Maximum Likelihood for the Multinomial Distribution (Bag of Words)

In this short article we’ll derive the maximum likelihood estimate (MLE) of the parameters of a Multinomial distribution. If you need a refresher on the Multinomial distribution, check out the previous article.

Let us begin by repeating the definition of a Multinomial random variable. Consider the bag of words model where we’re counting the nubmer of words in a document, where the words are generated from a fixed dictionary. The probability mass function (PMF) is defined as

$$ p(\boldsymbol x | \boldsymbol \pi, n) = \binom{n!}{x_1! x_2! \ldots x_m!} \prod_{i=1}^m \pi_i^{x_i} = n! \prod_{i=1}^m \frac{\pi_i^{x_i}}{x_i!} $$

where $\pi_i$ is the probability of $i-th$ word, $x_i$ is the nubmer of occurences of that word, $m$ is the number of words in the dictionary, and $n$ is the total number of occurences of all words.

Since the Multinomial distribution comes from the exponential family, we know computing the log-likelihood will give us a simpler expression, and since $\log$ is concave computing the MLE on the log-likelihood will be equivalent as computing it on the original likelihood function.

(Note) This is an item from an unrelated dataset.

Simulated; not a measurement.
{"material": "AuIn₂ on Si(111)", "family": "metallic compounds on silicon and germanium", "design": {"semiconductor": "Si", "face": "(111)", "contact": "AuIn2"}, "name": "AuIn₂ on Si(111)", "semiconductor": "Si", "semiconductor_face": "(111)", "contact": "AuIn2", "contact_structure": "relaxed from COD 9009001", "contact_space_group": "Fm-3m", "spin": "none, so any magnetic order is left out", "terminating_element": null, "segregated_element": null, "method": "Periodic cells of alternating semiconductor and contact, each with two interfaces and its own orientation of the contact, which takes the strain. The learned potential PET-MAD chose each cell's endings and arrangement. Our DFT code then relaxed all but the semiconductor's middle in r²SCAN (PAW, 480 eV). A barrier joins r²SCAN's Fermi level to the bulk's HSE06 band edges through the electrostatic potential in that middle, with spin–orbit coupling in the valence edge. It and the interface energy are means of the cell's two interfaces. The interface energy is against the bulk semiconductor and the strained contact, whose strain energy is the learned potential's, at the chemical potentials given, which are in the middle of any range that is left free, and against the pure element for any added atoms. That with no reservoir has each cell at the potentials that favour it least, of those that the two crystals allow. A relaxation has settled once its forces are under 0.12 eV/Å and the next step promises under 0.03 eV, or once they are under 0.35 eV/Å and two steps have gained under 0.03 eV.", "check_against_measurements": {"summary": "This method failed its comparison with measurements on such contacts. Against published barriers of 12 compound contacts on Si and Ge, half of them sputtered nitrides and most with one reading, it was 0.30 eV off (root mean square). The difference between two contacts was 0.36 eV off, which is worse than the 0.26 eV of predicting none, and had the right sign in only 7 of 18 pairs that differ by 0.2 eV or more. Three of the nitrides, including the worst miss, had an amorphous layer at the interface, which the calculation lacks, but it fails without them too. SiGe and interface energies are unchecked. So these values are this method's, and aren't known to be a real contact's.", "properties": {}}, "notes": ["every interface is clean and at 0 K; the search lets the outer 3 to 4 Å of each crystal mix, which for a reactive metal can take up most or all of the contact, as that may be only 11 Å thick", "the search is short and can miss the lowest arrangement, and the barriers have no image lowering or band bending", "the k-mesh is shifted to leave out the zone's centre, so states at a band's very edge aren't sampled; a negative barrier means that the Fermi level lies in the band, and its size is rough", "VASP supplied the band edges' small steps from the k-mesh to the true extrema, and the spin–orbit shift"], "electron_barrier_eV": 0.68, "hole_barrier_eV": 0.44, "hse06_band_gap_eV": 1.12, "interface_energy_J_per_m2": 0.7, "interface_energy_with_no_reservoir_J_per_m2": 0.76, "values_are": "means over the cells", "cells_without_a_result": 0, "barrier_standard_error_eV": 0.1, "barrier_standard_error_is": "from the 0.14 eV by which such a contact's cells usually scatter", "chemical_potentials_against_the_elements_eV": {"Si": 0.0, "Au": -0.47, "In": -0.23}, "cells": [{"contact_face": "(100)", "contact_strains_percent": [1.4, -2.4], "area_angstrom2": 64.1, "formula": "Au12In28Si80", "electron_barrier_eV": 0.75, "hole_barrier_eV": 0.37, "interface_energy_J_per_m2": 0.75, "k_mesh": [4, 4, 1], "largest_force_eV_per_angstrom": 0.074, "relaxation_settled": true, "thickest_mixed_layer_angstrom": 0.0, "contact_atoms": 40, "contact_atoms_over_3.6_angstrom_from_the_semiconductors": 30, "structure_from_the_learned_potential": {"lattice_angstrom": [[0.0, 6.662, 0.0], [-9.616, -3.331, 0.0], [4.667, 2.354, 40.896]], "species": ["Au", "Au", "Au", "In", "In", "In", "In", "In", "Si", "Si", "Si", "Si", "Si", "Si", "Si", "Si", "Si", "Si", "Si", "Si", "Si", "Si", "Si", "Si", "Si", "Si", "Si", "Si", "Si", "Si", "Si", "Si", "Si", "Si", "Si", "Si", "Si", "Si", "Si", "Si", "Si", "Si", "Si", "Si", "Si", "Si", "Si", "Si", "Si", "Si", "Si", "Si", "Si", "Si", "Si", "Si", "Si", "Si", "Si", "Si", "Si", "Si", "Si", "Si", "Si", "Si", "Si", "Si", "Si", "Si", "Si", "Si", "Si", "Si", "Si", "Si", "Si", "Si", "Si", "Si", "Si", "Si", "Si", "Si", "Si", "Si", "Si", "Si", "In", "In", "In", "In", "In", "Au", "Au", "Au", "In", "In", "In", "In", "In", "In", "Au", "Au", "Au", "In", "In", "In", "In", "In", "In", "Au", "Au", "Au", "In", "In", "In", "In", "In", "In"], "cartesian_positions_angstrom": [[-3.713, 3.892, -15.537], [-0.316, 0.398, -15.551], [-6.806, 0.533, -15.419], [-4.298, 1.62, -14.033], [-2.342, -0.746, -14.029], [-7.816, 2.646, -13.984], [-8.717, -0.992, -13.982], [-5.566, -1.525, -13.913], [-9.566, -1.076, -11.458], [-1.928, 5.578, -11.445], [-3.896, 2.19, -11.439], [-7.689, 2.241, -11.392], [-5.723, -1.123, -11.333], [-1.932, 3.332, -10.722], [-9.617, 3.356, -10.643], [-7.664, 0.017, -10.606], [-5.766, 3.321, -10.562], [-3.82, 0.006, -10.557], [-1.916, 3.328, -8.317], [-0.002, 6.678, -8.27], [-7.685, 0.008, -8.244], [-5.762, 3.327, -8.217], [-3.835, 0.001, -8.216], [-0.004, 4.449, -7.481], [-1.914, 1.124, -7.463], [-7.692, -2.218, -7.462], [-3.826, 4.434, -7.463], [-5.763, 1.107, -7.446], [-7.693, -2.221, -5.104], [-3.846, 4.442, -5.104], [-5.77, 1.11, -5.104], [0.0, 4.442, -5.104], [-1.923, 1.11, -5.104], [-5.77, -1.11, -4.318], [-1.923, 5.552, -4.318], [-3.846, 2.221, -4.318], [-7.693, 2.221, -4.318], [0.0, 2.221, -4.318], [-5.77, -1.11, -1.963], [-1.923, 5.552, -1.963], [-3.846, 2.221, -1.963], [-7.693, 2.221, -1.963], [0.0, 2.221, -1.963], [-3.846, 0.0, -1.178], [0.0, 6.662, -1.178], [-1.923, 3.331, -1.178], [-5.77, 3.331, -1.178], [-7.693, 0.0, -1.178], [-3.846, 0.0, 1.178], [0.0, 6.662, 1.178], [-1.923, 3.331, 1.178], [-5.77, 3.331, 1.178], [-7.693, 0.0, 1.178], [-1.923, 1.11, 1.963], [-7.693, -2.221, 1.963], [0.0, 4.442, 1.963], [-3.846, 4.442, 1.963], [-5.77, 1.11, 1.963], [-1.923, 1.11, 4.318], [-7.693, -2.221, 4.318], [0.0, 4.442, 4.318], [-3.846, 4.442, 4.318], [-5.77, 1.11, 4.318], [0.0, 2.221, 5.104], [-5.77, -1.11, 5.104], [-7.693, 2.221, 5.104], [-1.923, 5.552, 5.104], [-3.846, 2.221, 5.104], [-9.624, -1.106, 7.445], [-7.693, 2.218, 7.461], [-1.942, 5.559, 7.462], [-3.856, 2.206, 7.462], [-5.765, -1.116, 7.48], [-1.937, 3.331, 8.214], [-9.623, 3.336, 8.215], [-7.702, -0.008, 8.241], [-5.768, 3.317, 8.266], [-3.852, 0.003, 8.316], [-1.951, 3.328, 10.556], [-9.621, -3.318, 10.56], [-7.722, -0.01, 10.6], [-5.773, 3.312, 10.638], [-3.841, 0.002, 10.721], [-0.047, 4.457, 11.329], [-7.699, -2.235, 11.384], [-1.877, 1.143, 11.433], [-3.845, 4.418, 11.44], [-5.822, 1.083, 11.451], [-0.205, 4.866, 13.908], [-6.683, 0.991, 13.978], [-7.582, 4.021, 13.977], [-3.433, 4.069, 14.027], [-1.468, 1.715, 14.03], [-8.6, -0.533, 15.42], [-5.464, 2.935, 15.55], [-2.066, -0.569, 15.527], [-3.766, 1.169, 16.872], [-0.509, 4.43, 17.191], [-7.005, -2.076, 17.198], [-6.977, 1.172, 17.175], [-3.787, 4.552, 17.135], [-0.539, 1.148, 17.14], [-8.565, 2.846, 18.829], [-5.347, -0.446, 18.8], [-2.216, 2.8, 18.719], [-3.768, 4.491, 20.407], [-0.553, 1.217, 20.448], [-6.978, 1.172, 20.494], [-6.967, -2.134, 20.484], [-3.759, 1.178, 20.396], [-0.567, 4.469, 20.449], [-8.517, -0.447, 22.18], [-5.385, 2.8, 22.091], [-2.166, -0.491, 22.072], [-3.756, 1.184, 23.714], [-0.584, 4.531, 23.757], [-6.944, -2.197, 23.758], [-6.96, 1.184, 24.01], [-3.732, 4.431, 23.691], [-0.608, 1.252, 23.708]]}, "structure_relaxed_in_r2scan": {"lattice_angstrom": [[0.0, 6.662, 0.0], [-9.616, -3.331, 0.0], [4.606, 2.425, 40.792]], "species": ["Au", "Au", "Au", "In", "In", "In", "In", "In", "Si", "Si", "Si", "Si", "Si", "Si", "Si", "Si", "Si", "Si", "Si", "Si", "Si", "Si", "Si", "Si", "Si", "Si", "Si", "Si", "Si", "Si", "Si", "Si", "Si", "Si", "Si",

Now taking the log-likelihood

$$ \begin{align} \log L(\boldsymbol \pi) &= \log n! \left( \prod_{i=1}^m \frac{\pi_i^{x_i}}{x_i!} \right) \\\\
&= \log n! + \sum_{i=1}^m x_i \log \pi_i - \sum_{i=1}^m \log x_i!. \end{align} $$

Before we can differentiate the log-likelihood to find the maximum, we need to introduce the constraint that all probabilities $\pi_i$ sum up to $1$, that is

$$ \sum_{i=1}^m \pi_i = 1. $$

The lagrangian with the constraint than has the following form

$$ \mathcal{L}(\boldsymbol \pi, \lambda) = \log L(\boldsymbol \pi) + \lambda (1 - \sum_{i=1}^m \pi_i). $$

To find the maximum, we differentiate the lagrangian w.r.t. $\pi_i$ as follows

$$ \begin{align} \frac{\partial}{\partial\pi_i} \mathcal{L}(\boldsymbol\pi, \lambda) &= \frac{\partial}{\partial\pi_i}\log L(\boldsymbol \pi) + \frac{\partial}{\partial\pi_i} \lambda (1 - \sum_{i=1}^m \pi_i) \\\\
&= \frac{\partial}{\partial\pi_i}\log L(\boldsymbol \pi) - \lambda \\\\
&= \frac{\partial}{\partial\pi_i} \left(\log n! + \sum_{i=1}^m x_i \log \pi_i - \sum_{i=1}^m \log x_i! \right) - \lambda \\\\
&= \frac{x_i}{\pi_i} - \lambda. \end{align} $$

Finally, setting the lagrangian equal to zero allows us to compute the extremum as

$$ \pi_i = \frac{x_i}{\lambda}. $$

To solve for $\lambda$, we sum both sides and make use of our initial constraint

$$ \begin{align} \pi_i &= \frac{x_i}{\lambda} \\\\
\sum_{i=1}^m \pi_i &= \sum_{i=1}^m \frac{x_i}{\lambda} \\\\
1 &= \frac{1}{\lambda }\sum_{i=1}^m x_i \\\\
1 &= \frac{1}{\lambda} n \\\\
\lambda &= n \\\\
\end{align} $$

giving us the final form of the MLE for $\pi_i$, that is

$$ \pi_i = \frac{x_i}{n} $$

which is what we would expect. The MLE for a word is exactly its frequency in the document.